Recent advances in solar harvesting technologies pave the way for sustainable environmental-monitoring applications in the emerging solar powered wireless sensor networks (SP-WSNs). The complexities associated with the low-resourced, highly-dynamic, and vulnerable sensor nodes operating in potentially unattended or hostile environments require a high degree of self-management and automation. Guided by autonomic communication principles, this paper presents AutoSP-WSN, a novel distributed framework to achieve sustainable data collection while also optimizing end-to-end network performance for SP-WSNs. Initially, we present the energy-aware support component that provides reliable energy monitoring and prediction. This drives the power management component, which is adaptive to time-varying solar power, avoiding battery exhaustion as well as maximizing the per-node utility.
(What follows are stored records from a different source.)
1. one aluminum atom incorporated on the silicon sublattice of NiSi at 4.9 Å below the Ni/Si-terminated (111) face, axes b < a < c: BEEF-vdW on rescaled rev-vdW-DF2 geometries (remark: the same calculation in rev-vdW-DF2 missed its lab check on pure metals) substitution energy (Al taken from solid Al, Si returned to solid Si) -0.13 eV
2. Nb in place of one Si atom in the top plane of the Si-terminated tetragonal MoSi2(112) surface: RPBE on rescaled rev-vdW-DF2 geometries (remark: the same calculation in rev-vdW-DF2 missed its lab check on pure metals) substitution energy (Nb taken from solid Nb, Si returned to solid Si) 1.09 eV, segregation energy (from the like site 4.4 Å deep, negative if this site is favored) -0.45 eV
3. B substituting for one Ta atom at a depth of 0.8 Å in Si-terminated TaSi2(10-12), B relaxes off the site: rev-vdW-DF2 (remark: this method missed its lab check on pure metals; a host atom moved far off its site; metastable, as the impurity lies lower away from the site) substitution energy (B taken from gaseous BH3 minus 3/2 H2, Ta returned to solid Ta) 1.97 eV
4. In_Si in δ-Ni2Si(100) (Ni termination, depth 3.1 Å), axes b < a < c: rev-vdW-DF2 (remark: this method missed its lab check on pure metals; the clean slab may be magnetic) substitution energy (In taken from gaseous InH3 minus 3/2 H2, Si returned to solid Si) -0.09 eV
5. substitutional Al impurity at a lattice site 4.6 Å beneath the (110) surface of Ta: rev-vdW-DF2 (remark: this method missed its lab check on pure metals) substitution energy (Al taken from solid Al, Ta returned to solid Ta) -0.32 eV
6. W substituting for one Si atom at a depth of 0.4 Å in Si-terminated NbSi2(10-12): rev-vdW-DF2 (remark: this method missed its lab check on pure metals) substitution energy (W taken from solid W, Si returned to solid Si) 2.86 eV, segregation energy (from the like site 4.1 Å deep, negative if this site is favored) 0.45 eV
7. substitutional Hf at a top-layer Al site of the Al-terminated γ-TiAl(110) surface, indices of the four-atom cell: RPBE on rescaled rev-vdW-DF2 geometries (remark: the same calculation in rev-vdW-DF2 missed its lab check on pure metals) substitution energy (Hf taken from solid Hf, Al returned to solid Al) 1.00 eV, segregation energy (from the like site 5.5 Å deep, negative if this site is favored) -0.38 eV
8. Ti in place of one Mo atom 4.0 Å below the stepped Mo(321) surface: r2SCAN+rVV10 on rescaled rev-vdW-DF2 geometries (remark: the same calculation in rev-vdW-DF2 missed its lab check on pure metals) substitution energy (Ti taken from solid Ti, Mo returned to solid Mo) -0.87 eV
9. substitutional Hf on one Al site 2.3 Å below the Al-terminated θ-CuAl2(001) surface: BEEF-vdW on rescaled rev-vdW-DF2 geometries (remark: the same calculation in rev-vdW-DF2 missed its lab check on pure metals) substitution energy (Hf taken from solid Hf, Al returned to solid Al) -0.18 eV, segregation energy (from the like site 4.7 Å deep, negative if this site is favored) 0.18 eV
10. Cl in place of one Ru atom 2.1 Å below the Ru(0001) surface: BEEF-vdW on rescaled rev-vdW-DF2 geometries (remark: the same calculation in rev-vdW-DF2 missed its lab check on pure metals) substitution energy (Cl taken from gaseous HCl minus ½ H2, Ru returned to solid Ru) 4.49 eV, segregation energy (from the like site 4.2 Å deep, negative if this site is favored) 0.04 eV
11. As substituting for one Si atom at a depth of 1.5 Å in Si-terminated IrSi(011), axes b < a < c: r2SCAN+rVV10 on rescaled rev-vdW-DF2 geometries (remark: the same calculation in rev-vdW-DF2 missed its lab check on pure metals) substitution energy (As taken from gaseous AsH3 minus 3/2 H2, Si returned to solid Si) 0.29 eV
12. Co/Si-terminated CoSi(100) slab with Cl substituted for one of its top-layer Si atoms, Cl relaxes off the site: rev-vdW-DF2 (remark: this method missed its lab check on pure metals; the clean slab may be magnetic) substitution energy (Cl taken from gaseous HCl minus ½ H2, Si returned to solid Si) 0.39 eV
13. substitutional Nb atom in the top layer of Ir(111): RPBE on rescaled rev-vdW-DF2 geometries (remark: the same calculation in rev-vdW-DF2 missed its lab check on pure metals) substitution energy (Nb taken from solid Nb, Ir returned to solid Ir) -1.78 eV, segregation energy (from the like site 4.4 Å deep, negative if this site is favored) 0.24 eV
14. Si-terminated Mo3Si(110) with one Si atom in the surface plane replaced by Br, Br relaxes off the site: r2SCAN+rVV10 on rescaled rev-vdW-DF2 geometries (remark: the same calculation in rev-vdW-DF2 missed its lab check on pure metals) substitution energy (Br taken from gaseous HBr minus ½ H2, Si returned to solid Si) 0.30 eV, segregation energy (from the like site 3.2 Å deep, negative if this site is favored) -5.36 eV
15. substitutional Ag impurity at a lattice site 1.9 Å beneath the (100) surface of Pd: r2SCAN+rVV10 on rescaled rev-vdW-DF2 geometries (remark: the same calculation in rev-vdW-DF2 missed its lab check on pure metals) substitution energy (Ag taken from solid Ag, Pd returned to solid Pd) -0.09 eV, segregation energy (from the like site 3.9 Å deep, negative if this site is favored) -0.04 eV
16. substitutional O at the Al site 4.2 Å below the Al/Ni-terminated NiAl(110) surface, O relaxes off the site: r2SCAN+rVV10 on rescaled rev-vdW-DF2 geometries (remark: the same calculation in rev-vdW-DF2 missed its lab check on pure metals) substitution energy (O taken from gaseous H2O minus H2, Al returned to solid Al) 3.76 eV
17. substitutional fluorine impurity on a host site 2.2 Å below the stepped (211) face of rhodium: BEEF-vdW on rescaled rev-vdW-DF2 geometries (remark: the same calculation in rev-vdW-DF2 missed its lab check on pure metals) substitution energy (F taken from gaseous HF minus ½ H2, Rh returned to solid Rh) 3.19 eV, segregation energy (from the like site 4.5 Å deep, negative if this site is favored) -0.30 eV
18. I in place of one Si atom 0.3 Å below the Si-terminated C49-TiSi2(021) surface, axes a < c < b, I relaxes off the site: rev-vdW-DF2 (remark: this method missed its lab check on pure metals; the real surface would probably be partly covered by its own adatoms) substitution energy (I taken from gaseous HI minus ½ H2, Si returned to solid Si) -1.26 eV, segregation energy (from the like site 5.1 Å deep, negative if this site is favored) -4.22 eV
19. W substituted at the Ta position in non-crystalline Ta40W35Si25, mean over sites: PBEsol on r2SCAN geometries (remark: not checked against measurements; a learned potential made the glass; only 2 sites gave a value) substitution energy (against bulk W and bulk Ta) 0.52 eV
20. B substituting for one Ta atom at a depth of 1.3 Å in Al-terminated Al3Ta(110), B relaxes off the site: r2SCAN+rVV10 on rescaled rev-vdW-DF2 geometries (remark: the same calculation in rev-vdW-DF2 missed its lab check on pure metals) substitution energy (B taken from gaseous BH3 minus 3/2 H2, Ta returned to solid Ta) 2.57 eV, segregation energy (from the like site 4.0 Å deep, negative if this site is favored) -0.03 eV
21. Hf substituting for one Ru atom at a depth of 4.3 Å in Al-terminated RuAl(100): RPBE on rescaled rev-vdW-DF2 geometries (remark: the same calculation in rev-vdW-DF2 missed its lab check on pure metals) substitution energy (Hf taken from solid Hf, Ru returned to solid Ru) 0.15 eV
22. substitutional Al atom in the top layer of Cu(110): r2SCAN+rVV10 on rescaled rev-vdW-DF2 geometries (remark: the same calculation in rev-vdW-DF2 missed its lab check on pure metals) substitution energy (Al taken from solid Al, Cu returned to solid Cu) -0.81 eV, segregation energy (from the like site 3.7 Å deep, negative if this site is favored) -0.12 eV
23. Re substituted at the Ta position in non-crystalline Ta36Si14N50, mean over sites: RPBE on r2SCAN geometries (remark: not checked against measurements; a learned potential made the glass; only 1 site gave a value) substitution energy (against bulk Re and bulk Ta) 1.13 eV
24. As substituting for one Si atom at a depth of 6.1 Å in Si-terminated CoSi2(111): rev-vdW-DF2 (remark: this method missed its lab check on pure metals; the thin clean slab is slightly more stable with its upper planes slid) substitution energy (As taken from gaseous AsH3 minus 3/2 H2, Si returned to solid Si) -0.04 eV
25. substitutional S at the Al site 2.2 Å below the Al/Ir-terminated IrAl(110) surface: r2SCAN+rVV10 on rescaled rev-vdW-DF2 geometries (remark: the same calculation in rev-vdW-DF2 missed its lab check on pure metals) substitution energy (S taken from gaseous H2S minus H2, Al returned to solid Al) 3.91 eV, segregation energy (from the like site 4.4 Å deep, negative if this site is favored) -0.95 eV
26. substitutional Zn at the Al site 4.9 Å below the Al/Sc-terminated Al3Sc(111) surface: rev-vdW-DF2 (remark: this method missed its lab check on pure metals) substitution energy (Zn taken from solid Zn, Al returned to solid Al) 0.15 eV
27. Ge in place of one Si atom 3.0 Å below the Si-terminated NiSi2(111) surface: r2SCAN+rVV10 on rescaled rev-vdW-DF2 geometries (remark: the same calculation in rev-vdW-DF2 missed its lab check on pure metals) substitution energy (Ge taken from solid Ge, Si returned to solid Si) 0.54 eV, segregation energy (from the like site 4.6 Å deep, negative if this site is favored) 0.00 eV
28. Mo substituted at the Zr position in non-crystalline Zr41Si11N48, mean over sites: RPBE on r2SCAN geometries (remark: not checked against measurements; a learned potential made the glass) substitution energy (against bulk Mo and bulk Zr) 2.72 eV
29. C substituting for one Sc atom at a depth of 4.8 Å in Sc-terminated ScSi(010), axes c < a < b, C relaxes off the site: rev-vdW-DF2 (remark: this method missed its lab check on pure metals; run without spin, though it may be magnetic; metastable, as the impurity lies lower away from the site) substitution energy (C taken from gaseous CH4 minus 2 H2, Sc returned to solid Sc) 5.94 eV
30. substitutional Mg impurity at a lattice site 4.6 Å beneath the (111) surface of Pt: rev-vdW-DF2 (remark: this method missed its lab check on pure metals) substitution energy (Mg taken from solid Mg, Pt returned to solid Pt) -2.49 eV
31. substitutional Pt impurity at a lattice site 4.6 Å beneath the (110) surface of Nb: BEEF-vdW on rescaled rev-vdW-DF2 geometries (remark: the same calculation in rev-vdW-DF2 missed its lab check on pure metals) substitution energy (Pt taken from solid Pt, Nb returned to solid Nb) -1.77 eV
32. one Ru atom replacing one Si atom 0.5 Å under the Si-terminated (112) face of WSi2 in its tetragonal form: RPBE on rescaled rev-vdW-DF2 geometries (remark: the same calculation in rev-vdW-DF2 missed its lab check on pure metals) substitution energy (Ru taken from solid Ru, Si returned to solid Si) 0.39 eV, segregation energy (from the like site 4.4 Å deep, negative if this site is favored) -1.89 eV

Finally, to demonstrate the key design issues of the network protocol component, we propose two self-adaptive network protocols, a routing protocol SP-BCP and a rate control scheme PEA-DLEX. We show that the individual components seamlessly highly integrate as a whole, and the AutoSP-WSN framework exhibits the properties of context-awareness, distributed operation, self-configuration, self-optimization, self-protection and self-healing. Through extensive experiments on a real SP-WSN platform, and hardware-driven simulations, we show that the proposed schemes achieve substantial improvements over previous work, in terms of reliability, sustainable operation, and network utility.